Furniture Design – X and W Tables

  • Notes:

    Furniture design and fabrication has always been an instantly gratifying way to practice my craft, and it reinforces my belief that design can bring creative solutions to practical problems with sometimes artful results.

    This fall I decided to give myself a small furniture design assignment.

    Limiting myself to the simple use of one material and a series of quick sketches, I developed the “X” and “W” tables, which I then crafted from welded plate steel, painted with pearl enamel, and American Walnut in a natural oil finish.

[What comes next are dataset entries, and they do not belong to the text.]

r²SCAN+rVV10 predicts that tetragonal KPuSe$_{4}$ [P4/nbm] has a mean atomic volume of 27.2 A^3/atom.

r2SCAN meta-GGA gives tetragonal TiMn$_{2}$B$_{2}$ [I4/mmm] a maximum local spin magnetic moment μ$_{spin}$ within a sphere of 2.05 μ_B.

r2SCAN meta-GGA gives rhombohedral Sc$_{2}$Ir$_{3}$Si [R-3m] an imaginary part of the interband dielectric function at 3 eV of 13 and an imaginary part of the interband dielectric function at 5 eV of 8.2.

r2SCAN meta-GGA gives trigonal SrCaCu$_{2}$As$_{2}$ [P-3m1] an electron effective mass of 0.87 m_0.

Calculated properties

Calculations on Cu16MnGa15Se24S8 (P1) with HSE06 hybrid DFT yield a calculated VBM–CBM gap of 0.00 eV. With r2SCAN meta-GGA, we obtain for CuAu-ordered CuInSe₂ a calculated VBM–CBM gap of 0.00 eV. Experimentally, CuInSe2 (phase not stated) has a band gap of 0.98 eV (single crystal, 100 K, direct). With r²SCAN+rVV10, we obtain for Sn2Ge3Te5 (R3m) a calculated density of 6.26 g cm⁻³, a signed distance to the hull of all other phases (positive above) of 28 meV/atom and a cohesive energy per atom of 3.29 eV/atom. With DD-r²SCANH with spin-orbit coupling, we obtain for Be₄CdTe₅ (I4̄m2) a calculated VBM–CBM gap of 2.55 eV. With r2SCAN meta-GGA, we obtain for FNTi (Pmmn) (temperature: 300, carriers: electrons, doping: 19) a μ_e (AMSET, 300 K, second-best axis) of 100 cm²/(V s), a relative contribution of polar optical phonons to electron scattering in the pure crystal at room temperature of 91 %, a polar optical phonon scattering rate of electrons in the pure crystal at room temperature of 25.8 per ps, a μ_e (n = 10¹⁹ cm⁻³, 300 K, AMSET) of 63 cm²/(V s), an electron conductivity σ_n at room temperature (10¹⁹ electrons/cm³, AMSET) of 101 S/cm and a maximum n-type power factor along the best axis at room temperature (AMSET) of 25.0 μW/(cm K²). With r2SCAN meta-GGA, we obtain for La₅Pb₃ (P6₃/mcm) a modulus of rigidity (G) of 25 GPa and a tensile modulus of 64 GPa. With r2SCAN meta-GGA, we obtain for a (001)-oriented FePd₄ surface (I4/m) an E_vac − E_F of 4.72 eV. With r2SCAN meta-GGA, we obtain for Ge₃Ru₂ (P4̄c2) a magnetic moment per atom of 0.00 μB/atom. With G0W0@r²SCAN, we obtain for Bi₂Pb₃Te₆ (R3̄m) a one-shot GW band gap of 1.10 eV. With HSE06+D3, we obtain for Ga2TeSe2 (I41md) a calculated VBM–CBM gap of 2.42 eV. Calculations on a (112̄0)-oriented Ca₂Ge₃Zn₆ surface (P6̄2m) with r2SCAN meta-GGA yield a surface energy γ of 1.00 J/m2. With r2SCAN meta-GGA, we obtain for Ba₇In₃O₂ (I4/mmm) a cell volume per atom of 36.2 Å³/atom.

| Formula | Space group | Method | ΔE_mix vs. F-43m InP and F-43m GaP [meV atom⁻¹] |
|---|---|---|---|
| In3GaP4 | P-43m | DFT (LDA) | 12.86 |
| CuAu-ordered InGaP2 | - | GFN1-xTB (tight binding) | -126.9 |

Computed values

formula & space group & theory & volume per atom [Å³/atom] & measured \\
\hline
MnSc$_4$S$_5$ & I4/m & r2SCAN+rVV10 & 17.4 & - \\
calcium titanium trioxide & Fd-3m & r2SCAN meta-GGA & 12.6 & CaTiO3 (Pnma): volume = 11.17 Å³/atom (298 K, diffraction) \\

DFT results

| Compound | Symmetry | Case | expt. | Theory | Remark | Volume per atom [Å3/atom] |
|---|---|---|---|---|---|---|
| orthorhombic SiO2 | Ima2, orthorhombic | at 8 GPa | SiO2 (P3221) at ambient pressure: volume 12.54 Å³/atom (diffraction) | PET-OMAD-S (machine-learned potential) | - | 12.4 |
| SnPN3 | Amm2 | - | - | PET-OMat-S (machine-learned potential) | - | 14.1 |
| hexagonal Mn2P | P-62m, hexagonal | spins ferromagnetic | Mn2P (P-62m): volume 12.26 Å³/atom (diffraction) | LDA | doubtful: it relaxed to a cell whose proportions differ from the given one's by over 8% | 10.7 |
| Ba2LaNbO6 | C2/m | -3% biaxial strain in the (001) plane | unstrained Ba2LaNbO6 (C2/m): volume 16.10 Å³/atom (diffraction) | PBE | - | 16.0 |
| cinnabar HgTe | P3121 | at 4 GPa | HgTe (F-43m) at ambient pressure: volume 33.70 Å³/atom (diffraction) | PBEsol | - | 26.9 |
| hexagonal Ni3As | P6_3/mmc, hexagonal | - | - | r²SCAN | - | 11.2 |
| tetragonal VYNaO4 | I4mm, tetragonal | - | - | PBE | - | 11.8 |
| In8P3As2Sb3 | Pm | -3% biaxial strain in the (100) plane | - | SevenNet-0 (machine-learned potential) | - | 29.9 |
| tetragonal Cd6S3Se2Te | P4/mmm, tetragonal | at 8 GPa | - | CHGNet 0.3.0 (machine-learned potential) | - | 21.3 |
| monoclinic GaAlAs2 | Cm, monoclinic | Cm order with 44% unlike pairs | - | GFN1-xTB (tight binding) | - | 22.8 |
| NaLiO2 | P63/mmc | - | - | PET-OMAD-S (machine-learned potential) | - | 10.5 |
| LuYCo4 | F-43m | +1% uniaxial strain along [110] | - | PBE | - | 15.0 |
| tetragonal ZnPb2N2 | I4/mmm, tetragonal | at 2.5 GPa | - | PET-OMAD-S (machine-learned potential) | - | 17.3 |
| hexagonal SnC | P6_3mc, hexagonal | - | - | PBE | - | 16.3 |
| tetragonal In5P4As | I-4m2, tetragonal | +0.75% biaxial strain in the (001) plane | - | PBE+D4 | - | 26.5 |
| orthorhombic VNiSe4 | Cmmm, orthorhombic | at 5 GPa | - | PET-OMat-S (machine-learned potential) | - | 19.0 |
| RbCuAl2O4 | P-6m2 | at 9 GPa | - | PET-MAD-S 1.6 (machine-learned potential) | - | 11.0 |
| tetragonal Ni2PdCo2Fe5 | P4/mmm, tetragonal | - | - | PBE | - | 12.0 |
| Hf5ZrN6 | P2/m | +2% biaxial strain in the (001) plane | - | r²SCAN | - | 11.9 |
| K6Si2O7 | P21/c | - | volume 17.05 Å³/atom (diffraction) | r²SCAN | - | 17.0 |
| trigonal Cu2MgSiO4 | P-3m1, trigonal | - | - | rigid-ion Morse (force field) | - | 11.0 |
| YInGa2O6 | Cm | +2.4% uniaxial strain along [100] | - | PBE | - | 12.9 |
| trigonal Cs3SbAsBr9 | P3m1, trigonal | - | - | PBE | - | 39.1 |
| hexagonal VWS4 | P-6m2, hexagonal | - | - | PBE+D3(BJ) | - | 17.0 |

1. eta-MgZn₂ (No. 194), (101̄0) surface, Mg₂Zn-terminated, with 2 Zn beneath: DFT-r2SCAN isotropic surface stress f (tensile positive) 2.0 N/m
2. AgBa₆Pd₂ (No. 162), (101̄1) surface, Ba-terminated, with Ba and Pd beneath: DFT-r2SCAN isotropic surface stress f (tensile positive) 0.2 N/m
3. B₄Nb₃ (No. 71), (011) surface, terminated by half a layer of Nb, with Nb and B beneath: DFT-r2SCAN isotropic surface stress f (tensile positive) 3.5 N/m
4. MgHfRhIr (F-43m), (100) surface, ending in half a plane of MgHf over RhIr: DFT-r2SCAN isotropic surface stress f (tensile positive) 3.6 N/m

Simulation summary

We ran DFT (LDA) on niobium titanium oxide (NbTiO4) in P4/mmm, tetragonal (+1.6% uniaxial strain along [001], other dimensions held) and found that its net magnetic moment μ is 0.16 μB per atom.
When lead titanium zirconium oxide (PbTi2ZrO6) in P4/mmm, tetragonal is calculated with DFT-PBEsol, the net magnetic moment μ is 0.12 μB per atom.
When lead nickel tungsten oxide (Pb2NiWO6) in I4/m, tetragonal is calculated with DFT-PBE, the net magnetic moment μ is 0.20 μB per atom.
When VPtTe4 in P2/m (+1% biaxial strain in the (001) plane) is calculated with PBE+D3(BJ), the net magnetic moment μ is 0.27 μB per atom.
We ran DFT (LDA) on a sheet of chromium aluminum bromide (CrAlBr6) and found that its net magnetic moment μ is 0.38 μB per atom.
When TaRuCoNi intermetallic in F-43m, cubic is calculated with DFT (LDA), the net magnetic moment μ is 0.46 μB per atom.
When Fe2CoPd in Cmcm is calculated with DFT-PBEsol, the net magnetic moment μ is 1.83 μB per atom.
When Y5Ni2Sb in I4/mcm is calculated with DFT-PBE, the net magnetic moment μ is 0.00 μB per atom.
When Zn2V2Nb2O9 in P-3c1 is calculated with DFT-r2SCAN, the net magnetic moment μ is 0.00 μB per atom.
We ran DFT-PBE on manganese selenide (MnSe2) in Fd-3m, cubic and found that its net magnetic moment μ is 0.97 μB per atom. In the lab, MnSe2 (P-3m1) shows a saturation moment per atom of 1.3 μB (monolayer, film, approximate, MBE-grown on GaSe-seeded GaAs).
We ran DFT (LDA) on MnTi2SnO6 in R3 (+1% biaxial strain in the (0001) plane) and found that its net magnetic moment μ is 0.50 μB per atom.
We ran DFT-PBEsol on CoPt2Cu2 intermetallic in R3m, rhombohedral (+3% uniaxial strain along [11-20], other dimensions held) and found that its net magnetic moment μ is 0.40 μB per atom.
When Ag2Ni3SbO8 in R-3m, rhombohedral (at 8 GPa) is calculated with DFT (LDA), the net magnetic moment μ is 0.21 μB per atom.
When R-phase BiFeO3 is calculated with DFT-PBE (remark: not the ground state), the net magnetic moment μ is 0.76 μB per atom. When BiFeO3 (perovskite) is measured, the saturation moment per atom is 0.01 μB (in a saturating field, 5 K, weak ferromagnetism of canted antiferromagnet, epitaxial film, SQUID magnetometry).
We ran TPSS on barium titanium ruthenium oxide (Ba2TiRuO6) in P4/mmm, tetragonal (-1.5% biaxial strain in the (001) plane) (remark: doubtful) and found that its net magnetic moment μ is 0.11 μB per atom.
We ran PBE+U on Eu4Rh7As6 in Im-3m and found that its net magnetic moment μ is 1.62 μB per atom.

According to DFT-r2SCAN, GaAl3P2As2 (space group Pmm2) (at 1.5 GPa) has a frequency of the lowest Γ-point optical mode (negative values denote imaginary frequencies) of 88.30 1/cm, a lattice thermal conductivity (κxx + κyy + κzz)/3 at 300 K of 43.03 W/m-K and an isotopically pure lattice thermal conductivity κ_pure at 300 K, averaged over x, y and z of 43.53 W/m-K.

According to DFT-HSE06, MoCu₂ (space group R3̄m, #166) has a frequency of the lowest Γ-point optical mode (negative values denote imaginary frequencies) of 92.68 1/cm.

According to DFT-PBEsol, TiNbO₄ (space group I4̄m2, #119) (+1% uniaxial strain along [001]) has a frequency of the lowest Γ-point optical mode (negative values denote imaginary frequencies) of 123.0 1/cm.

According to DFT-r2SCAN, Nb₂W₃Cr₄ (space group P3̄m1, #164) has a frequency of the lowest Γ-point optical mode (negative values denote imaginary frequencies) of 120.6 1/cm.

## RuAl film grown by thermal ALD from sequential Ru3(CO)12 and AlH(CH3)2 exposures, in that order, on Al-terminated RuAl(100), doses: 10 Pa for 2 s then 100 Pa for 10 s, with 5 s purges
a mean-field microkinetic model on optB88-vdW//rev-vdW-DF2 (worse than guessing on published processes) results
remark: this model missed its lab check; growth from the precursor alone may be false; the model has no sink for the precursor's carbon, so any that stays limits growth; some by-products' volatility is assumed; no growth of RuAl, with solid C favoured; that may be false, as this functional puts deposition too far uphill
net number of Al atoms deposited per unit area per cycle at 100 °C: 0.00 atoms/nm²
net number of Ru atoms deposited per unit area per cycle at 100 °C: 0.00 atoms/nm²

## thermal ALD of TiAl on Al-terminated γ-TiAl(110) from TiCl4, then Al(CH3CH(CH2)CH3)3, doses: 10 Pa for 2 s then 100 Pa for 10 s, with 5 s purges
a mean-field microkinetic model on optB88-vdW//rev-vdW-DF2 (worse than guessing on published processes) results
remark: this model missed its lab check; saturation is unsure, as dense layers rebuild the surface; self-limited growth, off the film's composition, with solid TiC favoured; the amount may depend on the film's assumed reach; the outcome rests on a by-product's vapour pressure, which is very unsure
net number of Al atoms deposited per unit area per cycle at 300 °C: 14 atoms/nm²
net number of Ti atoms deposited per unit area per cycle at 300 °C: 4.6 atoms/nm²

## thermal ALD of CoAl on Al/Co-terminated CoAl(110) from Co(iPr-amd)2, then AlH(CH3)2, doses: 10 Pa for 2 s then 100 Pa for 10 s, with 5 s purges, iPr-amd: N,N'-diisopropylacetamidinate
a mean-field microkinetic model on rev-vdW-DF2 (worse than guessing on published processes) results
remark: this model missed its lab check; the precursor already loosens a ligand as it lands; the model has no sink for the precursor's carbon, so any that stays limits growth; the cycles deposit an excess of the co-reactant's metal, with solid C favoured; the co-reactant alone keeps depositing its own metal
net number of Al atoms deposited per unit area per cycle at 200 °C: 2.7 atoms/nm²
net number of Co atoms deposited per unit area per cycle at 200 °C: 0.00 atoms/nm²

## thermal ALD of IrAl on Al/Ir-terminated IrAl(110) from IrF6, then AlH(CH3)2, doses: 10 Pa for 2 s then 100 Pa for 10 s, with 5 s purges
a mean-field microkinetic model on RPBE//rev-vdW-DF2 (worse than guessing on published processes) results
remark: this model missed its lab check; some by-products' volatility is assumed; saturation is unsure, as dense layers rebuild the surface; growth, off the film's composition, with solid C favoured; the co-reactant alone keeps depositing its own metal
net number of Al atoms deposited per unit area per cycle at 400 °C: 0.16 atoms/nm²
net number of Ir atoms deposited per unit area per cycle at 400 °C: 3.3 atoms/nm²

    The first table, nicknamed the “X” because it’s shape, was designed simply because I have the tendency to take a coffee table and turn it diagonally when I am seated at a couch. When drawn flat in any direction it forms…well… the shape of an X. As an economy to production it is actually created from four identically shaped pieces of steel welded along their edges in a looping fashion. The torqued shape of the tables appear to take on evolving profiles as you move around them, sometimes seeming to balance on one leg, balance slightly off-kilter, or with a bit of whimsy, suggest walking.  In concept they are meant to nest together creating a single long table or bench that individual pieces can be removed from and be used independently.

    The “W” is the X’s more utilitarian cousin. It was designed to clear the tabletop of the magazines that tend to accumulate in my living room and store them neatly in racks below. The legs were sized to width of an ordinary magazine and the W-shaped geometry allows the magazine’s to lean neatly against either side of the table for easy viewing.

    Time spent in the shop with focus on the task at hand is always fun and rewarding. I hope to find more of it so that I can produce a few of the other furniture designs I have gathering in my notebook.